> Work item: Go through the lines below. Copy those with "another".

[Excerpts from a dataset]
Simulation summary

Calculations on RbOH·H2O in Cmc2_1 with optB86b-vdW yield a formation energy from the elements of -1.28 eV/atom. Measurements on RbOH(H2O) (phase not stated) find a formation enthalpy of -1.285 eV/atom (298 K).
HSE predicts that PdFeOTe (P4/nmm) (at 1.5 GPa) has a magnetization M of 1.1 μB/atom.
HSE gives 2H-SiC ([11-20], [1-100] shear strain component = +2.4%) a calculated smallest direct gap of 5.021 eV. When unstrained SiC (3C, F-43m) is measured, the smallest direct gap is 5.8 eV (X5v-X1c critical point transition, assigned with band calculation, reflectivity).
GGA-PBEsol predicts that Ga2AlN3 (P3m1, trigonal) (under uniaxial strain of +1% in the [0001] direction) has a strain energy E_s of 1.162 meV atom⁻¹ and a uniaxial stress σ (positive in tension) of 3.734 GPa.
HSE gives KZnP (P6_3/mmc, hexagonal) a formation enthalpy of -0.5 eV/atom.
r²SCAN gives Ag2Al (P2_1/m, monoclinic) a formation enthalpy of 0.0 eV/atom.
BEEF-vdW gives TiTa2Sb (P42/mmc) a volume per atom of 18 Å³/atom.
DFT-LDA gives Zn2Ga2Sn (P-3m1, trigonal) a volume per atom of 19 Å³/atom.
r2SCAN+D3(BJ) predicts that Ru2ZrGe (P4/mmm) has an electronic density of states near the Fermi level (within about 0.4 eV) of 0.206 states/eV per atom.
PET-OMAD-S (machine-learned potential) predicts that ZrSiSe (P4/nmm, tetragonal) has a volume per atom of 18 Å³/atom. As measured, ZrSiSe (P4/nmm) has a volume of 18.30 Å³/atom (diffraction).
r²SCAN predicts that SrZn2PbTeSe3 (Pm, monoclinic) (remark: without LO-TO splitting) has a highest-frequency Γ mode without LO–TO splitting of 230 cm⁻¹.
AM05 gives K3MgCoBiO6 (C2, monoclinic) (remark: doubtful: it includes the strain energy of another functional's geometry) an energy of mixing ΔE_mix (reference states: K3Mg2BiO6 and K3Co2BiO6, both in space group C2/m) of 4.448 meV atom⁻¹.
r2SCAN+rVV10 predicts that PbZn3Te4 (R3m, rhombohedral) has a formation enthalpy of -0.4 eV/atom.
r2SCAN+SOC gives Nb2CN (Pmmn, orthorhombic) a volume per atom of 11 Å³/atom.
BEEF-vdW gives SrLaInSn (F-43m) an electronic density of states near the Fermi level (within about 0.2 eV) of 0.729 states/eV per atom, a Fermi velocity averaged over the Fermi surface of 5.314 10⁵ m/s, an arithmetic mean of the Voigt and Reuss shear moduli of 15.47 GPa, a Hill-averaged Young's modulus of 40.64 GPa, a C11 of 44.33 GPa and a C12 of 32.38 GPa.
HSE gives Sr5Mg (P4/mmm, tetragonal) (remark: doubtful: it includes the strain energy of another functional's geometry) a formation enthalpy of 0.0 eV/atom.
rSCAN predicts that MgZr2C (R3m, rhombohedral) has an electronic density of states near the Fermi level (within about 0.2 eV) of 0.660 states/eV per atom and a Fermi velocity averaged over the Fermi surface of 3.114 10⁵ m/s.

Calculated properties

Formula & Space group & Functional & Result \\
\hline
K3Se2S & P-62m & r2SCAN+rVV10 & zz component of the Se electric-field-gradient tensor in its principal axis system 62.6 ×10²¹ V/m²; EFG asymmetry (Se) 0.00; zz component of the S electric-field-gradient tensor in its principal axis system 28.3 ×10²¹ V/m²; EFG asymmetry (S) 0.00; modulus of the sulfur nuclear quadrupole coupling e²Qq/h 47.5 MHz; highest-frequency S NQR line 23.8 MHz \\
KAg2MnCl6 & P1 & r2SCAN+U+rVV10 & zz component of the K electric-field-gradient tensor in its principal axis system 1.08 ×10²¹ V/m²; EFG asymmetry (K) 0.09; modulus of the potassium nuclear quadrupole coupling e²Qq/h 1.57 MHz; highest-frequency K NQR line 0.787 MHz; zz component of the Mn electric-field-gradient tensor in its principal axis system 0.48 ×10²¹ V/m²; EFG asymmetry (Mn) 0.46 \\
orthorhombic Ba2ZnZrS5 & Cmc21, No. 36 & r2SCAN+rVV10 & zz component of the Zn electric-field-gradient tensor in its principal axis system 8.24 ×10²¹ V/m²; EFG asymmetry (Zn) 0.34; modulus of the zinc nuclear quadrupole coupling e²Qq/h 24.3 MHz; highest-frequency Zn NQR line 7.14 MHz; zz component of the Zr electric-field-gradient tensor in its principal axis system -6.69 ×10²¹ V/m²; EFG asymmetry (Zr) 0.53 \\
orthorhombic Ba3ZnSi3 & Imm2, No. 44 & r²SCAN & zz component of the Zn electric-field-gradient tensor in its principal axis system 10.6 ×10²¹ V/m²; EFG asymmetry (Zn) 0.30; modulus of the zinc nuclear quadrupole coupling e²Qq/h 31.3 MHz; highest-frequency Zn NQR line 9.23 MHz \\
monoclinic LaThNi2 & P21/m, No. 11 & r²SCAN & zz component of the La electric-field-gradient tensor in its principal axis system 4.98 ×10²¹ V/m²; EFG asymmetry (La) 0.61; modulus of the lanthanum nuclear quadrupole coupling e²Qq/h 24.8 MHz; highest-frequency La NQR line 5.11 MHz; zz component of the Th electric-field-gradient tensor in its principal axis system 16.3 ×10²¹ V/m²; EFG asymmetry (Th) 0.14 \\
Ca4AsS2Br & I4/mmm & r2SCAN+rVV10 & zz component of the As electric-field-gradient tensor in its principal axis system -4.41 ×10²¹ V/m²; EFG asymmetry (As) 0.00; modulus of the arsenic nuclear quadrupole coupling e²Qq/h 33.1 MHz; highest-frequency As NQR line 16.6 MHz; zz component of the S electric-field-gradient tensor in its principal axis system 0.44 ×10²¹ V/m²; EFG asymmetry (S) 0.00 \\
monoclinic Cs3SbS4·H2O & P21/c, No. 14 & r2SCAN+rVV10 & zz component of the Sb electric-field-gradient tensor in its principal axis system 1.14 ×10²¹ V/m²; EFG asymmetry (Sb) 0.89; modulus of the antimony nuclear quadrupole coupling e²Qq/h 14.9 MHz; highest-frequency Sb NQR line 4.01 MHz; zz component of the O electric-field-gradient tensor in its principal axis system -13.2 ×10²¹ V/m²; EFG asymmetry (O) 0.84 \\
tetragonal LaCuGa2Al4 & P4/mmm, No. 123 & r²SCAN & zz component of the La electric-field-gradient tensor in its principal axis system 5.60 ×10²¹ V/m²; EFG asymmetry (La) 0.00; modulus of the lanthanum nuclear quadrupole coupling e²Qq/h 27.9 MHz; highest-frequency La NQR line 5.98 MHz; zz component of the Cu electric-field-gradient tensor in its principal axis system 1.25 ×10²¹ V/m²; EFG asymmetry (Cu) 0.00 \\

Q: What does PBEsol give for rock salt AlN with Mg on 12.5% of the cation sites and Hf on 12.5% of the cation sites (stress-free, one quasi-random Al36Mg6Hf6N48 cell) (remark: the same calculation in r2SCAN+rVV10 missed its lab check)?
A: The energy relative to the wurtzite phase is 77.6 meV per formula unit.

Task: estimate the harmonic transition-state theory on rev-vdW-DF2 result for the reaction CH2CHCHCHO* + O* → CH2CHCHCO* + OH* on Rh(211) (remark: this method missed its lab check on barriers).
Answer: log10 of the forward rate constant in s⁻¹ (200 °C, per site at unit coverages) -1.9, log10 of the forward rate constant in s⁻¹ (300 °C, per site at unit coverages) 0.7, log10 of the forward rate constant in s⁻¹ (400 °C, per site at unit coverages) 2.5 and log10 of the backward rate constant in s⁻¹ (300 °C, per site at unit coverages) 0.8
According to r2SCAN, ordered W₀.₂₅Mo₀.₇₅S₀.₂₅Te₁.₇₅ [Pm, monoclinic] (remark: doubtful: it includes the strain energy of another functional's geometry) has an E_f of -0.3 eV per atom.
According to SevenNet-l3i5 (machine-learned potential), cubic SnSrO₃ [Pm-3m, cubic] has an E_f of -2.2 eV per atom.
At the LDA level, SnSb₂O₆ [R3, rhombohedral] (remark: doubtful: it includes the strain energy of another functional's geometry) shows an E_f of -1.6 eV per atom.
At the PBE level, GeSc₂SeTe₃ [Imm2, orthorhombic] shows an E_f of -0.9 eV per atom.
According to LDA, GaNaSSe [R3m, rhombohedral] has an E_f of -0.8 eV per atom.
At the r2SCAN level, Pb₃GeSn₂ [Cm, monoclinic] shows an E_f of 0.1 eV per atom.
At the PBE level, ordered PbHf₀.₅Ti₀.₅O₃ [P4/mmm, tetragonal] shows an E_f of -2.3 eV per atom.
According to r2SCAN, MnFe3Ge8 [C222] (remark: doubtful: it includes the strain energy of another functional's geometry) has an E_f of 0.1 eV per atom.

Calculated properties

We ran transition-state theory on rev-vdW-DF2//r2SCAN+rVV10 on the reaction Hf(OtBu)4 → C16H35HfO4* + H* (by C-H scission; Hf(OtBu)4 = tetrakis(tert-butoxo)hafnium) at a full inhibitor layer of butanal (bound by butanal → C4H7O* + ½ H2; 3.8 per nm²), less one molecule per cell, on bare (0001) face of ruthenium (A = 1.57 nm², P = 10 Pa) (remark: not checked against measurements; with estimated vibrations) and found that its Arrhenius Ea of the reaction from the adsorbed state at 250 °C is 0.81 eV, its log10 of the rate constant from the adsorbed state in s⁻¹ at 250 °C is 3.6, its log10 of the reverse rate constant in s⁻¹ at 250 °C is 6.7 and its log10 of the reaction probability at 250 °C is -8.7. When the reaction C6H6N* + H2 → aniline + H* at a full inhibitor layer of aniline (bound by aniline + OH* → C6H6N* + H2O; 4.2 per nm²) on amorphous HfO2 with 6.7 OH per nm² (1.19 nm² cell, gas at 10 Pa) is calculated with transition-state theory on rev-vdW-DF2//r2SCAN+rVV10 (remark: r2SCAN+rVV10 missed its lab check on layers' densities and losses; a lower path may exist; one patch of a glass that a learned potential made), the Arrhenius Ea of the reaction from the adsorbed state at 250 °C is 0.97 eV, the log10 of the rate constant from the adsorbed state in s⁻¹ at 250 °C is 2.4, the log10 of the reverse rate constant in s⁻¹ at 250 °C is 12.9 and the log10 of the reaction probability at 250 °C is -12.9.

Simulation summary

At the LDA on r2SCAN+rVV10 geometries level, an unsupported 3-cation-layer ZrO2 (210) slab cleaved from the antipolar Pbca phase (10.1 x 5.3 x 5.1 Å reference cell for hkl, uncovered surfaces) (remark: not checked against measurements; it may have no barrier to the lower form; only metastable) shows a surface energy (mean of both faces) of 1.95 J/m2, an energy relative to the bulk monoclinic (P21/c) phase of 1530.5 meV per cation and a magnitude of the difference between its faces' vacuum levels of 0.23 eV.

According to one-shot HSE06 on r2SCAN+rVV10 orbitals and geometries, a slab model of the tetragonal HfO2 (001) surface (P42/nmc, free-standing, 6 cation layers) (indexed to lattice parameters 3.6, 3.6 and 5.2 Å, peroxo groups on both faces, from 2 added O per 25 Å² cell on each) (remark: not checked against measurements; it may have no barrier to the lower form; only metastable) has a surface energy (mean of both faces, relative to the crystal and free O2 at 0 K) of 2.04 J/m2, an energy relative to the bulk monoclinic (P21/c) phase and free O2 at 0 K of 695.9 meV per cation, an energy change from the bare film (per O added as a peroxide, taking up O2, negative if favorable) of 0.564 eV and a change in ionisation energy from the bare film (from the bulk band edge, mean of both faces) of 0.34 eV.

According to HSE06 on r2SCAN+rVV10 geometries, an unsupported (111) nanosheet comprising 3 cationic layers of m-Hf0.5Zr0.5O2 (P21/c) (alternating Hf/Zr atomic layers, clean surfaces) (remark: not checked against measurements) has a surface energy (mean of both faces) of 1.28 J/m2, an energy relative to the bulk monoclinic (P21/c) phase of 650.3 meV per cation and a magnitude of the difference between its faces' vacuum levels of 0.00 eV.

> Solution:
AM05 gives K3MgCoBiO6 (C2, monoclinic) (remark: doubtful: it includes the strain energy of another functional's geometry) an energy of mixing ΔE_mix (reference states: K3Mg2BiO6 and K3Co2BiO6, both in space group C2/m) of 4.448 meV atom⁻¹.
HSE gives Sr5Mg (P4/mmm, tetragonal) (remark: doubtful: it includes the strain energy of another functional's geometry) a formation enthalpy of 0.0 eV/atom.
According to r2SCAN, ordered W₀.₂₅Mo₀.₇₅S₀.₂₅Te₁.₇₅ [Pm, monoclinic] (remark: doubtful: it includes the strain energy of another functional's geometry) has an E_f of -0.3 eV per atom.
At the LDA level, SnSb₂O₆ [R3, rhombohedral] (remark: doubtful: it includes the strain energy of another functional's geometry) shows an E_f of -1.6 eV per atom.
According to r2SCAN, MnFe3Ge8 [C222] (remark: doubtful: it includes the strain energy of another functional's geometry) has an E_f of 0.1 eV per atom.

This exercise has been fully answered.